From the text below on audio quality at virtual events, list the three scenarios that it says we have all seen or experienced in video calls.
+++ READING TEXT
For many deaf attendees (myself included), having high quality audio will make the process of listening and consuming audio sounds so much easier. We already have to strain to listen, but if they audio quality is poor, that strain will lead to frustration and also tiredness because of concentration fatigue, which will then mean that attending the virtual event is a more strenuous activity than it should be.
2.13 – Advise all speakers to speak in quiet environment
This is another obvious one for everyone. On the one hand, it’s to ensure that attendees can hear well. But on the other hand, this is also to ensure that captioning will run smoother, particularly if you are using automatic live-captioning (which is temperamental enough as it is).
The “beauty” of video conversations (for some) is that you never know what is going to happen. We have all seen or experienced scenarios where children have crashed into a room during important video calls, a dog is barking in the background or the door bell has rung.
++++++
+++ MATERIAL PROVIDED
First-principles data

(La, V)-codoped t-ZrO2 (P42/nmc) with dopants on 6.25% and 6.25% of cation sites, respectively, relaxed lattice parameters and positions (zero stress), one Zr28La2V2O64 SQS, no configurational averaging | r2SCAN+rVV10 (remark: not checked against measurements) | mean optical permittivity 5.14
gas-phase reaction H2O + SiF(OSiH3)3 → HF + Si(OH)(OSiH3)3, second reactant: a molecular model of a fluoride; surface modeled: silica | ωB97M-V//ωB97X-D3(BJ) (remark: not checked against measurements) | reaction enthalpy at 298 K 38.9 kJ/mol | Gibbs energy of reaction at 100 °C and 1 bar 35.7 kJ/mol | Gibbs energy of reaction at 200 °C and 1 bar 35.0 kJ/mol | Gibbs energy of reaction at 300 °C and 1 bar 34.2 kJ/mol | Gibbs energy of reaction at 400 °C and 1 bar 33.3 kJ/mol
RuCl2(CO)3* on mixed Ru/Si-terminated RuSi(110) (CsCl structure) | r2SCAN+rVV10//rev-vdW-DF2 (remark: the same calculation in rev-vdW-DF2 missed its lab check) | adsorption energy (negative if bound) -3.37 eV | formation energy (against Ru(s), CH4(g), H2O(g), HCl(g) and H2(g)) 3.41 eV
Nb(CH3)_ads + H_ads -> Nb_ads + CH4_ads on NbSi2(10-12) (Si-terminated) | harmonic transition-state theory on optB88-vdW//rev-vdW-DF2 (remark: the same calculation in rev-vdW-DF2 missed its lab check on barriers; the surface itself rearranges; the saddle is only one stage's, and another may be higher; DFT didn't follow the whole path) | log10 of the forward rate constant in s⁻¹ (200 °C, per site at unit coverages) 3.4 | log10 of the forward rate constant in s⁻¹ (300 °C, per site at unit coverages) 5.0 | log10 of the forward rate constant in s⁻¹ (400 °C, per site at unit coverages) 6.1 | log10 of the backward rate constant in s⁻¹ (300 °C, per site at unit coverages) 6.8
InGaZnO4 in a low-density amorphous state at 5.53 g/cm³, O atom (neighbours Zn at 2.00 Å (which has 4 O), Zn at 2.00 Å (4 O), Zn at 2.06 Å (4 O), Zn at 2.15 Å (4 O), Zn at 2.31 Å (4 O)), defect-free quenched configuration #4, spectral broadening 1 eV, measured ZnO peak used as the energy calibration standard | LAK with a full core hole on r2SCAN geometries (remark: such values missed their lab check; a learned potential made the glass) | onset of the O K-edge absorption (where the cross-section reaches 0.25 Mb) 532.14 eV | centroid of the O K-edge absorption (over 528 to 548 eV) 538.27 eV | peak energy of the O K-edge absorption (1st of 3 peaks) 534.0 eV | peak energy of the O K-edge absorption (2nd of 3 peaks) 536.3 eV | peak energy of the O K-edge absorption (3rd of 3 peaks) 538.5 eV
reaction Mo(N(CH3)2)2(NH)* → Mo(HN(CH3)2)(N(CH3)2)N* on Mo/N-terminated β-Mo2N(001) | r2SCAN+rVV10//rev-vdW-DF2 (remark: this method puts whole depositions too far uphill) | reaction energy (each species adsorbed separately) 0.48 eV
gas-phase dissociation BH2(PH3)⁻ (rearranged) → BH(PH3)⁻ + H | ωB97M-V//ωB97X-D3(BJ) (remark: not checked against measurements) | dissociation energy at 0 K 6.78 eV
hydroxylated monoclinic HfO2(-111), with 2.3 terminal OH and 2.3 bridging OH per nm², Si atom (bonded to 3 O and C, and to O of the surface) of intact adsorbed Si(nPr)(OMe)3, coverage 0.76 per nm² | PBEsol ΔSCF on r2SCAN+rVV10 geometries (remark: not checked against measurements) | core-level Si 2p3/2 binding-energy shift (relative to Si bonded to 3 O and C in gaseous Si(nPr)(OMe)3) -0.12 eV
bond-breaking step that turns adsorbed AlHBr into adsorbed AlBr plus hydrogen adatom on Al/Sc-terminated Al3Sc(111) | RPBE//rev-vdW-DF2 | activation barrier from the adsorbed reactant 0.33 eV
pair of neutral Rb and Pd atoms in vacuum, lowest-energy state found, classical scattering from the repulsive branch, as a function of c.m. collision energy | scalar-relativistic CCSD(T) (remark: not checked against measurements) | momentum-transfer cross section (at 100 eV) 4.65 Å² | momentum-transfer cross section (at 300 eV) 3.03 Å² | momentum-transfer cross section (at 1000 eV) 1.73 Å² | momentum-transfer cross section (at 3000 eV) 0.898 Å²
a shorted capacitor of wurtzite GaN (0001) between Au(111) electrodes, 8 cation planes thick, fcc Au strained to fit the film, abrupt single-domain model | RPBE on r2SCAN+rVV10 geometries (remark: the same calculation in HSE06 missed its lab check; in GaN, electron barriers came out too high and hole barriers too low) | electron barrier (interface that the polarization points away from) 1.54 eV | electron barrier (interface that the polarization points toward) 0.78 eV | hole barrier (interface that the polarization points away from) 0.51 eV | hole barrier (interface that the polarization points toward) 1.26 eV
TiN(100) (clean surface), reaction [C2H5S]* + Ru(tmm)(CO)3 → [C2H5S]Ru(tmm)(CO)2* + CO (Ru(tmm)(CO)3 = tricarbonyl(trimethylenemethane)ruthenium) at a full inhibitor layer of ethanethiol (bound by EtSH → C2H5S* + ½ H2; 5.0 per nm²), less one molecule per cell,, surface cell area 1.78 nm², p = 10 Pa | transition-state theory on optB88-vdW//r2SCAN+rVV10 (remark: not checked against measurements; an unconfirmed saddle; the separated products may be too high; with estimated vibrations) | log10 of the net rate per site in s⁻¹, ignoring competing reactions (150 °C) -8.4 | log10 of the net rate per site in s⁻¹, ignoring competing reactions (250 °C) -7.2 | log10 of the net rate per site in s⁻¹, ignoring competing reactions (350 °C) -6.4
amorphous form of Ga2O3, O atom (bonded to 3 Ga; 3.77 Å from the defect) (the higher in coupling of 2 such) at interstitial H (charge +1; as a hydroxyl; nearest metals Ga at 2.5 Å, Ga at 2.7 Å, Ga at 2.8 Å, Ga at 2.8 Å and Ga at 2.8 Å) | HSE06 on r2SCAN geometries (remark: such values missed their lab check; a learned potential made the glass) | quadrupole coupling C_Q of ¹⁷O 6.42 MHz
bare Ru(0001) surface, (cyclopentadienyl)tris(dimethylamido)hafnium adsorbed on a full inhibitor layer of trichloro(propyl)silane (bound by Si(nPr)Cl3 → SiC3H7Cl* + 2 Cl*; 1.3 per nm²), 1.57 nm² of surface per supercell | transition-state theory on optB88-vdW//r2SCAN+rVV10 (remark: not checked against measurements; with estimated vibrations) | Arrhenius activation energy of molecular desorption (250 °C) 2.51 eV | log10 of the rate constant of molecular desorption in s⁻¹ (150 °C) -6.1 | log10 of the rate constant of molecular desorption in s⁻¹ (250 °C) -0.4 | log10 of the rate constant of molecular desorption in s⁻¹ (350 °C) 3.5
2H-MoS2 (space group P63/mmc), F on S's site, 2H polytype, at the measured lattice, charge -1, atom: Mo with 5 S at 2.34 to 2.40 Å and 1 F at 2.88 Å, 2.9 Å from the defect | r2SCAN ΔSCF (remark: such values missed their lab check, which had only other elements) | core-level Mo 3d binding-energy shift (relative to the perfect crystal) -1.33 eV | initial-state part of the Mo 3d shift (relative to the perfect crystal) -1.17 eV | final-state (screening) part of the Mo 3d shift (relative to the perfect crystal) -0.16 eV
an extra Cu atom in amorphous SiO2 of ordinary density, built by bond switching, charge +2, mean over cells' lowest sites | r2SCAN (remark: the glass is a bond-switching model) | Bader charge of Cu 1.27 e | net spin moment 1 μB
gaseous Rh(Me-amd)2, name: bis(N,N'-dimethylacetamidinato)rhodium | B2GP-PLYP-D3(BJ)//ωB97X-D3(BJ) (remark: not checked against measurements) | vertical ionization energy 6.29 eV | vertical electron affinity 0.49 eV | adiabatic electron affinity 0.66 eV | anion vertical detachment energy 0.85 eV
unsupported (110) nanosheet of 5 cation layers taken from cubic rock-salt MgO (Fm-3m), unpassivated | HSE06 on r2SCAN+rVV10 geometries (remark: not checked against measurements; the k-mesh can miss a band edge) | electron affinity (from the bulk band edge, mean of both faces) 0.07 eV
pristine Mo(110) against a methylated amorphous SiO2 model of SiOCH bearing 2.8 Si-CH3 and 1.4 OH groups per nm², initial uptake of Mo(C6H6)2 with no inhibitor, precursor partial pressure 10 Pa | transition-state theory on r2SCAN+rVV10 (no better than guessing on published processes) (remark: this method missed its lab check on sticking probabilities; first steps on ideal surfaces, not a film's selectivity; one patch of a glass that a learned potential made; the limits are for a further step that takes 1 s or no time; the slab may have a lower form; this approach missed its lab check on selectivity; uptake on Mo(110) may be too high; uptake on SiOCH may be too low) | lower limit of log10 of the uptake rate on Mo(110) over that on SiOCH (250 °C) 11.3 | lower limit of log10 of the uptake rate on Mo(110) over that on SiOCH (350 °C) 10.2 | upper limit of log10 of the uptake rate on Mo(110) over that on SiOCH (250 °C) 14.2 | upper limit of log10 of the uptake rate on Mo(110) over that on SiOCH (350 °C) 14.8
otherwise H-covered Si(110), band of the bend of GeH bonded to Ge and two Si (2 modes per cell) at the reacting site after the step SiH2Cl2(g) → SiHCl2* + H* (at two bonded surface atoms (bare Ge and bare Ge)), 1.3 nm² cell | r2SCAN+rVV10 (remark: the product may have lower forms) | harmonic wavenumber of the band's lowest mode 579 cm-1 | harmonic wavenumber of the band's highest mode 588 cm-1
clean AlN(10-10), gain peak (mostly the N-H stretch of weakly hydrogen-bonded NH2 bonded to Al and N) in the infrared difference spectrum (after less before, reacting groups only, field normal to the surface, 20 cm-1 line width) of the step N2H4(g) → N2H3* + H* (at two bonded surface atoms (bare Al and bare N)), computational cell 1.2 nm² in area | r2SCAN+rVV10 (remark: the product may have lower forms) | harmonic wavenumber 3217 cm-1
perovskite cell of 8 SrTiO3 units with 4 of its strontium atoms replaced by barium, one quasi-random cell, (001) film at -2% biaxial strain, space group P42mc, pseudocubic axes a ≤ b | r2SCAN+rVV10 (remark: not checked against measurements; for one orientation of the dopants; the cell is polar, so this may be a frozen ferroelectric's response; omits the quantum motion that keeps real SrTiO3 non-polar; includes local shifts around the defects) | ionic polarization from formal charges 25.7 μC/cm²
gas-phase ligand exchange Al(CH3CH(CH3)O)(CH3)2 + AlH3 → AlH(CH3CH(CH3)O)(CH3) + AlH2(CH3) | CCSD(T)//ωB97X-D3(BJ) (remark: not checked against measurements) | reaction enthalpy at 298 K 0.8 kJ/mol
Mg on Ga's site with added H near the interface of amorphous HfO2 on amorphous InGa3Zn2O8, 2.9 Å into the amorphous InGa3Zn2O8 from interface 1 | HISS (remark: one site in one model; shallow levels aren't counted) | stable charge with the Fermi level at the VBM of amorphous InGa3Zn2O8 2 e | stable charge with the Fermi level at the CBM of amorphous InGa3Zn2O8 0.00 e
++++++
+++ MATERIAL PROVIDED
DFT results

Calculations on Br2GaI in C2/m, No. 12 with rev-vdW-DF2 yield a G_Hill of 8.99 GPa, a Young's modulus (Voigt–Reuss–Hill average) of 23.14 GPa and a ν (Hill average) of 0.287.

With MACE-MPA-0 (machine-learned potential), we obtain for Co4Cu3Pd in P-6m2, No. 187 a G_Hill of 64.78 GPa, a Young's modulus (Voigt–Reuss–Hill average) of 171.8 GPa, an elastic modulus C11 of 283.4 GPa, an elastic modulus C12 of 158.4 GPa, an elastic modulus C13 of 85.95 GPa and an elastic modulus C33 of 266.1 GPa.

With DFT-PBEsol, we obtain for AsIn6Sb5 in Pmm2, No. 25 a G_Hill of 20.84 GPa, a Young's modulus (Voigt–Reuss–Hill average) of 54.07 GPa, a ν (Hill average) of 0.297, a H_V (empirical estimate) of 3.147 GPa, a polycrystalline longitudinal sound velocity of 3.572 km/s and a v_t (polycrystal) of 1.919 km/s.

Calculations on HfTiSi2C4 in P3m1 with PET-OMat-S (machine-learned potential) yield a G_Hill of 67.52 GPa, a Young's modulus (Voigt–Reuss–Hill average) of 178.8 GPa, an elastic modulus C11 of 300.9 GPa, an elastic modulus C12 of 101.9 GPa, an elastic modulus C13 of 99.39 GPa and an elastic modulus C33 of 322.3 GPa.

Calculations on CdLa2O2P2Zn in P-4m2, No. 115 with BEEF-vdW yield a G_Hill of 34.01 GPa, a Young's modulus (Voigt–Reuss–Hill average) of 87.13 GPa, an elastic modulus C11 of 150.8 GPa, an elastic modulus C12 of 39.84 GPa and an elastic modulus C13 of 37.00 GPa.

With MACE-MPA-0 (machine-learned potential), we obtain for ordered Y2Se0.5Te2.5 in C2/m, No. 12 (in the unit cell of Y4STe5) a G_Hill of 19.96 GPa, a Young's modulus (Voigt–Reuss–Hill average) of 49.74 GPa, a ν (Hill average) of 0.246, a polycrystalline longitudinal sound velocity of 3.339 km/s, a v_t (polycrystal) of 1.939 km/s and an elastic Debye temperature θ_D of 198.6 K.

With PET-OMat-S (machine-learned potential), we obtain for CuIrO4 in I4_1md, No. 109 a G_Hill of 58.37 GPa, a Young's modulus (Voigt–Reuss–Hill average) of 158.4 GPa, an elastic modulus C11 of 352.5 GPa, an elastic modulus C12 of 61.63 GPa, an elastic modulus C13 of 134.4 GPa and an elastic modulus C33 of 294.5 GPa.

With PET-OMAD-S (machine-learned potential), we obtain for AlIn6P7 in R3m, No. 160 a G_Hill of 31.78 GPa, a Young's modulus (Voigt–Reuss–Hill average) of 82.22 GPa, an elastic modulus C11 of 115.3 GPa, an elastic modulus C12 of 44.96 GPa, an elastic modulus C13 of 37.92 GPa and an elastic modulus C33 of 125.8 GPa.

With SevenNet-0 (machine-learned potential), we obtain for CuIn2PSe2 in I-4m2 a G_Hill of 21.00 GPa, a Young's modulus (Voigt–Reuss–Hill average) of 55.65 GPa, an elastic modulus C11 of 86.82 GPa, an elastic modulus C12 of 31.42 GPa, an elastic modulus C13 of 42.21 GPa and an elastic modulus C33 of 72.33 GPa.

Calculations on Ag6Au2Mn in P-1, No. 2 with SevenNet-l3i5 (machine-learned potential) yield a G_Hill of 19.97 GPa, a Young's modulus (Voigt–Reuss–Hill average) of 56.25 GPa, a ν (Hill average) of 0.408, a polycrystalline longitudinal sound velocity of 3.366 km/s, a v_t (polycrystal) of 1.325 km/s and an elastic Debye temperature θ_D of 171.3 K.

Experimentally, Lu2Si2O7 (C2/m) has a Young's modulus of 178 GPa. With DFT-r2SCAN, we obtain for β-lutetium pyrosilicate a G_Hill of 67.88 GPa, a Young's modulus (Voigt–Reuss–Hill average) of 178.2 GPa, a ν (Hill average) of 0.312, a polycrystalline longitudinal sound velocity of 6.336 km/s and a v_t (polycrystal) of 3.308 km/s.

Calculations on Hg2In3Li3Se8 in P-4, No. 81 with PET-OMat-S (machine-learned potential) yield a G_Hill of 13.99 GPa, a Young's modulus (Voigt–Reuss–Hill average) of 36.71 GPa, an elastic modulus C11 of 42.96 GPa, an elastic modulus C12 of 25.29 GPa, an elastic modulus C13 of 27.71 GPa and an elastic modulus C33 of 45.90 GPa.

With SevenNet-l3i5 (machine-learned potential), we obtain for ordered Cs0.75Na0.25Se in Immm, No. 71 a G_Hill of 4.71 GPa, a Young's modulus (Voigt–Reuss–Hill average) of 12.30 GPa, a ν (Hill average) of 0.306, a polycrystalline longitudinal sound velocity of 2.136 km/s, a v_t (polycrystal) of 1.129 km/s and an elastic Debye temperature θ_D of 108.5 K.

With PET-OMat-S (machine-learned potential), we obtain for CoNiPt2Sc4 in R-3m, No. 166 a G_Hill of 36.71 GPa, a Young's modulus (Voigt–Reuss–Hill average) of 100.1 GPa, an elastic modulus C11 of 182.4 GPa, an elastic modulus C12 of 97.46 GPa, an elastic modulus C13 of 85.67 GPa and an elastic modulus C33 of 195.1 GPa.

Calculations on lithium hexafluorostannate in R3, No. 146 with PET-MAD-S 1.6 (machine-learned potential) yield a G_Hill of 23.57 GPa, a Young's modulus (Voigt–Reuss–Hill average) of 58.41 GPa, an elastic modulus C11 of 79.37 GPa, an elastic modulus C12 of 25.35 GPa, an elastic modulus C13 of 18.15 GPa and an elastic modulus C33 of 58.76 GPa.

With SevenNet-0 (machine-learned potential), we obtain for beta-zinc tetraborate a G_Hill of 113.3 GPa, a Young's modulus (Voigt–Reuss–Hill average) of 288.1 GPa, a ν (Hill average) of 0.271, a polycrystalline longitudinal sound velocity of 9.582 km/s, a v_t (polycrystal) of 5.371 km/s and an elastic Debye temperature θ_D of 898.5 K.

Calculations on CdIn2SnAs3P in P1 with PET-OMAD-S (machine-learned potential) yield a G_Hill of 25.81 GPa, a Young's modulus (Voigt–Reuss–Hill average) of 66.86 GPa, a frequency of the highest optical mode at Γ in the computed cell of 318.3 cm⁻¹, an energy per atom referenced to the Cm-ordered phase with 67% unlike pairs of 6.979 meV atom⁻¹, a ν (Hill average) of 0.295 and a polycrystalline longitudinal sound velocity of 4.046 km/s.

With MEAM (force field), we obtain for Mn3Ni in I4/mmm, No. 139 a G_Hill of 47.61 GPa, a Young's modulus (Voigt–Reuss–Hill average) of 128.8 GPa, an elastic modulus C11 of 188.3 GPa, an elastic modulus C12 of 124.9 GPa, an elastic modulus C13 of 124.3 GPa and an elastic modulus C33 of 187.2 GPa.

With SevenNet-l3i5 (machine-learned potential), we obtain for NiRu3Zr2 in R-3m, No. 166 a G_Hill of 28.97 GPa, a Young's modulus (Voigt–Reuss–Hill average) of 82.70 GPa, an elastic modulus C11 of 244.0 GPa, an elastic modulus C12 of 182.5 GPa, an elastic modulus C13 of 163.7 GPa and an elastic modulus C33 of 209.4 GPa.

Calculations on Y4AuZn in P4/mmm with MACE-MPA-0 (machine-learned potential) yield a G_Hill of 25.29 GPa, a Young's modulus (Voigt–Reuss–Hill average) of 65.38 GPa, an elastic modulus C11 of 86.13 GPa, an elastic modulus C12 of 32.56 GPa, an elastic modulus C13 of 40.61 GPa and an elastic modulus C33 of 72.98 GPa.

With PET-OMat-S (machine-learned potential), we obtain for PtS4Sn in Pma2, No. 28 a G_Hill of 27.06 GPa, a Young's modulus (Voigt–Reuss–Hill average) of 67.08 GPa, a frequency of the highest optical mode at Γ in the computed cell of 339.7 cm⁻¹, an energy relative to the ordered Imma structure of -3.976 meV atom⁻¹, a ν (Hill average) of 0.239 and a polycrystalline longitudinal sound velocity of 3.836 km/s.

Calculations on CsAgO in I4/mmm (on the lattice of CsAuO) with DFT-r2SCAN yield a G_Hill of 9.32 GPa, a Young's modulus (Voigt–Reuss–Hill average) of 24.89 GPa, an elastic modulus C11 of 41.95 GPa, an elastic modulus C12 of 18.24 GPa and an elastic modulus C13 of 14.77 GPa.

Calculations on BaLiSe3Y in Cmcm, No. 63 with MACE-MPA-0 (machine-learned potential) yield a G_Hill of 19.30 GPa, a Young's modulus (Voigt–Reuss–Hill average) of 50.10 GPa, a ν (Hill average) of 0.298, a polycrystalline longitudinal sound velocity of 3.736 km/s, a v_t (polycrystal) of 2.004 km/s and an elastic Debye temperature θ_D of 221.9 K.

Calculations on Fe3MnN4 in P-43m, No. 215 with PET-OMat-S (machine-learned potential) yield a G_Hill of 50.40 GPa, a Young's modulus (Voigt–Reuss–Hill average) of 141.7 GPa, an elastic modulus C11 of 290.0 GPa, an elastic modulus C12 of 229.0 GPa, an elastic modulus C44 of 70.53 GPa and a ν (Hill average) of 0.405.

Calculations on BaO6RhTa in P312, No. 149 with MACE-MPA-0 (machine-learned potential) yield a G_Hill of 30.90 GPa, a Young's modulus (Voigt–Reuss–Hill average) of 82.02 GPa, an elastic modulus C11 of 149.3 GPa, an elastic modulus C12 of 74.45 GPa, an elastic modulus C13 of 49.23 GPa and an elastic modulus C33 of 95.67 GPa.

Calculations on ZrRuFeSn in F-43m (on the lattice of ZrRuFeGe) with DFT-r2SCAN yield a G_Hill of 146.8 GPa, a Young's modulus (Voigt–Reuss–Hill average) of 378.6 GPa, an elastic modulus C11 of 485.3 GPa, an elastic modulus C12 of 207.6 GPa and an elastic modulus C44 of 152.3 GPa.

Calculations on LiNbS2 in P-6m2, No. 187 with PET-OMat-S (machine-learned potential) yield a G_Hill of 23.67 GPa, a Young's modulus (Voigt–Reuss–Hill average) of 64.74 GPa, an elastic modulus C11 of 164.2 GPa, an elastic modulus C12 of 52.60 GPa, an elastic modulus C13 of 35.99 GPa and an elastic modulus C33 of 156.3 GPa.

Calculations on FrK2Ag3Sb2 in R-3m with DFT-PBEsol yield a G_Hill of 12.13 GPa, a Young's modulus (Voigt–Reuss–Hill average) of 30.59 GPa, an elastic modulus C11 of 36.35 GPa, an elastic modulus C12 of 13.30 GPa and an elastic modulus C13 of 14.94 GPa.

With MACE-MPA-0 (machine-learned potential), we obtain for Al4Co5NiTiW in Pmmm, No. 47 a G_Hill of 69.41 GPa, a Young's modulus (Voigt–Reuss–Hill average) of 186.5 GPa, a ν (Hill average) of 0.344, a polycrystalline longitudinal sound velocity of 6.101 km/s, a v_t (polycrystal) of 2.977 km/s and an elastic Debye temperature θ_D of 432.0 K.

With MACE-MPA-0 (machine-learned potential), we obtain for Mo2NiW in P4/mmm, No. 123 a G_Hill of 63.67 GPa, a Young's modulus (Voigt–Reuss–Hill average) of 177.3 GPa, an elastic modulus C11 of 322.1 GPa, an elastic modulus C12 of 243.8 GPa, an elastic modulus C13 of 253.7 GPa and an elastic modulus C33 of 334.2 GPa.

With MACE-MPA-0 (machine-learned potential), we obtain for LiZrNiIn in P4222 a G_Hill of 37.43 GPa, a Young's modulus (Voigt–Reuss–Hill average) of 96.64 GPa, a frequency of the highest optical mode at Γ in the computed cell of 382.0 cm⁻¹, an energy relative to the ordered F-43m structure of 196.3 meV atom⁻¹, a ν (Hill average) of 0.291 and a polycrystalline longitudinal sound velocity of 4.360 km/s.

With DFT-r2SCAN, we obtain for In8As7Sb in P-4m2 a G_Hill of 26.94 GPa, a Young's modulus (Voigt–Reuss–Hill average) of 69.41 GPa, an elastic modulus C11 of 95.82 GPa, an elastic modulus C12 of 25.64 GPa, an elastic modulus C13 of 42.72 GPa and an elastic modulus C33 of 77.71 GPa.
++++++
EXERCISE OUTPUT:
- Children crashing into a room during important video calls
- A dog barking in the background
- The door bell ringing